> _What is being asked_
Exactly the lines from the opening of the records through the line containing "21.20 Å³/atom (diffraction)]" should be copied, with both included.

:: Data for the task ::

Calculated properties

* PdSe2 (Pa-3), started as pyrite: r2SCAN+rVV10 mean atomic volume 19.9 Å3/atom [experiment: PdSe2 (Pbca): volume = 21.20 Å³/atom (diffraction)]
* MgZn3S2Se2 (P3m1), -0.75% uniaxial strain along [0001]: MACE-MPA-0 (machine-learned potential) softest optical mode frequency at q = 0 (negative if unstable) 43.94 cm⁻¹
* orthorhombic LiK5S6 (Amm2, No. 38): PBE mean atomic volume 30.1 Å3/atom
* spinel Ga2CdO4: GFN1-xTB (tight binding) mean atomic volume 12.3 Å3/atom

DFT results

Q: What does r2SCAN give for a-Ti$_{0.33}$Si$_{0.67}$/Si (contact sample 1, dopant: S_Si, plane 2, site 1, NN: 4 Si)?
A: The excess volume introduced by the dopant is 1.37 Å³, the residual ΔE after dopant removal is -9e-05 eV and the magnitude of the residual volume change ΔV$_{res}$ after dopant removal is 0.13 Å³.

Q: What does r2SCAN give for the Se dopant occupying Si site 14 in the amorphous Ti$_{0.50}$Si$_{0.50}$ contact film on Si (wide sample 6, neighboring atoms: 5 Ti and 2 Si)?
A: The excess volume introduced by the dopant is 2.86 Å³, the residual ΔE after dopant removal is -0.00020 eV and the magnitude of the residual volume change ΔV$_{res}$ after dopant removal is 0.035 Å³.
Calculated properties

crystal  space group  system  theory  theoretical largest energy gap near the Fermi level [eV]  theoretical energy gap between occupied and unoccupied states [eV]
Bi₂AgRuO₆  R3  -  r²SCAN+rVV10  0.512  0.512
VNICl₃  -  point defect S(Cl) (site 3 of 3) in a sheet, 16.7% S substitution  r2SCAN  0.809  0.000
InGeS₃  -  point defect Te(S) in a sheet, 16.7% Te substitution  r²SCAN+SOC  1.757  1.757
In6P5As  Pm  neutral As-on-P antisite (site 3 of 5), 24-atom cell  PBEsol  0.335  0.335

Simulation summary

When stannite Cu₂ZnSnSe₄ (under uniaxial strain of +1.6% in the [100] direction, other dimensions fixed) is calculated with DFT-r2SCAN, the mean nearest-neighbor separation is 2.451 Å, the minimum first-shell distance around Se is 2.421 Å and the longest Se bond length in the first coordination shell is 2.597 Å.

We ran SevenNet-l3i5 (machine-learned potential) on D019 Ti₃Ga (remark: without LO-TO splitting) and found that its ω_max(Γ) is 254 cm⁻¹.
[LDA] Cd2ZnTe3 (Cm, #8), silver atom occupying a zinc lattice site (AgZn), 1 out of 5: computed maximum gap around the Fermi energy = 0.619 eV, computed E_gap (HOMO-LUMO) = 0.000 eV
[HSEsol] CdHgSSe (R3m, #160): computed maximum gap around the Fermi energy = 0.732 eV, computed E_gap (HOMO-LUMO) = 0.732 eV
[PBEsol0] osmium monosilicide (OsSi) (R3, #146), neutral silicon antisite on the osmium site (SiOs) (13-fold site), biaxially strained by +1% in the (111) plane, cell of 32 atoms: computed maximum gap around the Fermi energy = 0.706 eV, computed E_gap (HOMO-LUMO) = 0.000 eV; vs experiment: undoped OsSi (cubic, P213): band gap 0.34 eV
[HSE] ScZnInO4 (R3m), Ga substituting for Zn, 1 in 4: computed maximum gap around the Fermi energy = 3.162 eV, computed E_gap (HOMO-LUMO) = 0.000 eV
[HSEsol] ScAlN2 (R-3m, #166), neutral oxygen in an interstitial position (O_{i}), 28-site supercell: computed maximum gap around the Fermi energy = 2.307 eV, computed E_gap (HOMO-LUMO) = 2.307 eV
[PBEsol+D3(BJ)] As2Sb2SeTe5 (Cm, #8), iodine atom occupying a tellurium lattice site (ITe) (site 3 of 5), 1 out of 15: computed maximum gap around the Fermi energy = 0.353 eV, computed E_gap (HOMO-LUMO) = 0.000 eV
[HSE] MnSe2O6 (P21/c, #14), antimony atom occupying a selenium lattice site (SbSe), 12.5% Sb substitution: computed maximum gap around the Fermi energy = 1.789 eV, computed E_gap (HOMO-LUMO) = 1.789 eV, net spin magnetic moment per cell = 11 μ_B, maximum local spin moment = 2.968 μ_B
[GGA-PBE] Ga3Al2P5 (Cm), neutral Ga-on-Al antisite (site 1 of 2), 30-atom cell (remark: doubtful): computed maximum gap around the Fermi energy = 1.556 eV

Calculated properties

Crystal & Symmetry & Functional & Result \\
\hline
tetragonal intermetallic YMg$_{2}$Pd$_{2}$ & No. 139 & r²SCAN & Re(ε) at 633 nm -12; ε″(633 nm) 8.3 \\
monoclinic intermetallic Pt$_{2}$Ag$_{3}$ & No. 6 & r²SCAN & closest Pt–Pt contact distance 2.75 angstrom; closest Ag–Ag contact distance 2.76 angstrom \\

:::

> _Reply to the task_
Calculated properties

* PdSe2 (Pa-3), started as pyrite: r2SCAN+rVV10 mean atomic volume 19.9 Å3/atom [experiment: PdSe2 (Pbca): volume = 21.20 Å³/atom (diffraction)]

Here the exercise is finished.